The pioneering motor tractor and plough then moved to Mr Boorman’s farm at Send. It was so valuable that it was worked non-stop, twenty-four hours a day, ploughing ten acres in that time. There is no record of what model of tractor it was, but the Fordson and the Saunderson tractors were around in 1917, and give some idea of what it would have been like. Ploughing with horses continued right up to the Second World War, because of the expense of investing in a tractor, but the future clearly lay with it.
The desperate need to increase food production was on everyone’s mind. The bishop of Winchester declared that people were at liberty to work on Sundays for this purpose, but that they should also go to church. However, if they had a bad conscience about working, they should not do so. The Cranleigh parish council announced that a four-ton truck-load of seed potatoes had been ordered for the parish. Meanwhile, at the Guildford sewage farm, twelve German prisoners-of-war started work clearing land for planting potatoes. The men who normally worked there had all enlisted, and only two women were left.

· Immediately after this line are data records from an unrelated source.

Calculated properties

rhombohedral SnNa$_2$GeI$_6$ (#146)
functional: HISS
hole eff. mass (directional harmonic avg.): 0.403 m₀
arithmetic mean of the Voigt and Reuss shear moduli: 3.68 GPa
Hill-averaged Young's modulus: 9.34 GPa
single-crystal elastic constant C11: 11.45 GPa
single-crystal elastic constant C12: 5.09 GPa
single-crystal elastic constant C13: 4.59 GPa

SeS2 (C2), +1% uniaxial strain along [010]
functional: rev-vdW-DF2
remark: doubtful: it relaxed to a cell whose proportions differ from the given one's by over 8%
volume per atom: 24 Å3/atom

ZrNbGe2Sb2 (P4mm), -3% biaxial strain in the (001) plane
functional: mBEEF
volume per atom: 19 Å3/atom

orthorhombic NiPtCoMn (#47), +0.75% biaxial strain in the (001) plane
functional: WC
net magnetic moment μ: 1.4 Bohr magnetons per atom

tetragonal CuRuLa$_2$C (#123)
functional: PBEsol
E$_f$: -0.1 eV/atom

tetragonal In$_2$Pt$_2$CdAl (#115), on the lattice of MgCdPt2In2
functional: r2SCAN
calculated band gap: 0.0 eV

orthorhombic W$_4$TaTi (#65)
functional: optB86b-vdW
volume per atom: 16 Å3/atom

cubic PtMoVTi (#216)
functional: SCAN
volume per atom: 15 Å3/atom

tetragonal lithium zinc phosphate (#82), -1% uniaxial strain along [100]
functional: r2SCAN+D3(BJ)-ATM
mean electronic dielectric constant ε$_∞$: 2.598
directionally averaged long-wavelength refractive index: 1.612

rhombohedral KCsBr$_2$ (#166)
functional: r2SCAN
mean electronic dielectric constant ε$_∞$: 2.468
directionally averaged long-wavelength refractive index: 1.571
birefringence (n$_e$ − n$_o$): 0.008

orthorhombic W$_2$MoZrN$_2$ (#38)
functional: optPBE-vdW
electronic density of states near the Fermi level (within about 0.2 eV): 0.635 states/eV per atom

cubic Co$_8$N (#225), +3% shear strain between [001] and [110]
functional: r2SCAN
net magnetic moment μ: 1.5 Bohr magnetons per atom

cubic MoMgSrBaO$_6$ (#216)
functional: PBEsol
total (electronic + ionic) dielectric constant: 32

trigonal Sn$_3$Se$_4$Te$_2$ (#156)
functional: rVV10
lowest Γ-point phonon frequency excluding acoustic modes (imaginary reported as negative): 17.42 1/cm

TiAgZnAl (F-43m)
functional: r2SCAN
volume per atom: 16 Å3/atom

tetragonal Sn$_2$ZnHgP$_4$ (#82)
functional: PET-OMAD-S (machine-learned potential)
bulk modulus K: 68 GPa

tetragonal Y$_3$LaO (#123)
functional: BEEF-vdW
volume per atom: 26 Å3/atom

NbPt2 (Immm), +1.6% biaxial strain in the (001) plane
functional: r2SCAN+SOC
electronic density of states near the Fermi level (within about 0.2 eV): 0.584 states/eV per atom
Fermi-surface average of v$_F$: 5.708 10⁵ m/s
strain energy E$_s$: 11.91 meV per atom
average in-plane stress (tensile positive): 7.278 GPa

RbBrF2 (R-3m)
functional: vdW-DF3-opt1
effective mass of electrons: 1.07 m₀

triclinic AuO$_2$F$_6$ (#2), at 3 GPa
functional: rev-vdW-DF2
net magnetic moment μ: 0.1 Bohr magnetons per atom

B5N3As2 (Imm2), on the lattice of B5N3P2
functional: PBEsol
electronic density of states near the Fermi level (within about 0.2 eV): 0.040 states/eV per atom

tetragonal Sn$_2$GeSi (#115), -0.5% biaxial strain in the (001) plane
functional: revTPSS
remark: doubtful: the gap is so narrow that the bands may be crossed or inverted
calculated smallest direct gap: 0.056 eV

cubic CuLaZn$_2$ (#216)
functional: LDA
electronic density of states near the Fermi level (within about 0.2 eV): 0.382 states/eV per atom
Fermi-surface average of v$_F$: 4.955 10⁵ m/s

monoclinic CoFBr (#11)
functional: rVV10
volume per atom: 18 Å3/atom

wurtz-stannite CdCu$_2$SiSe$_4$, +3% uniaxial strain along [010]
functional: M08-SO
calculated smallest direct gap: 3.689 eV

TaS2 (R-3m)
functional: LDA
remark: without LO-TO splitting
highest optical phonon frequency at Γ: 384 1/cm
experiment: TaS2 (2H, P63/mmc): highest zone-centre phonon 404 cm⁻¹ (single crystal, 300 K, Raman spectroscopy)

tetragonal FeZnSe$_2$ (#115)
functional: LDA
remark: not the ground state; without LO-TO splitting
highest optical phonon frequency at Γ: 268 1/cm

orthorhombic AgCu$_2$Sr$_2$ (#71)
functional: rSCAN
remark: doubtful: it includes the strain energy of another functional's geometry
E$_f$: -0.1 eV/atom

tetragonal GaCu$_2$BS$_4$ (#82)
functional: PET-OMAD-S (machine-learned potential)
volume per atom: 16 Å3/atom

tetragonal Na$_2$MgSiSe$_4$ (#121)
functional: PBEsol
calculated band gap: 1.4 eV

LaLu4AgS8 (R3m)
functional: PBEsol
effective mass of electrons: 0.55 m₀

hexagonal GaBr$_2$I (#194)
functional: PBEsol
remark: doubtful
mean electronic dielectric constant ε$_∞$: 5.530
directionally averaged long-wavelength refractive index: 2.352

An editorial in the Surrey Advertiser suggested that bakeries and dairies should combine their deliveries to release men for national service. In Kingston, bakers were considering stopping the delivery of bread, pointing out that the price of bread would be less for the customers, if they fetched it from the shop. Cranleigh bakeries and dairies made a feature of their delivery services, with several local dairies making two milk deliveries per day.
On 20 March, the Hambledon Tribunal had a few Cranleigh men among the cases which it considered for exemption from national service. George Pirie, 38, married, baker at the St Andrew’s Bakery on the Common, was allowed three months before being obliged to join the armed forces. The same was granted to Samuel Mann, ironmonger and house furnisher, director of David Mann’s. However, I have not found evidence that either of them actually served.
News came that Sergeant Tom Warner of the 2nd Queen’s was seriously wounded and dangerously ill, having had his right arm amputated. His home was ‘Hobart’ in Mount Road. As he was a traction engine driver in civilian life, this operation must have raised serious questions as to how he would be employed when he left the army.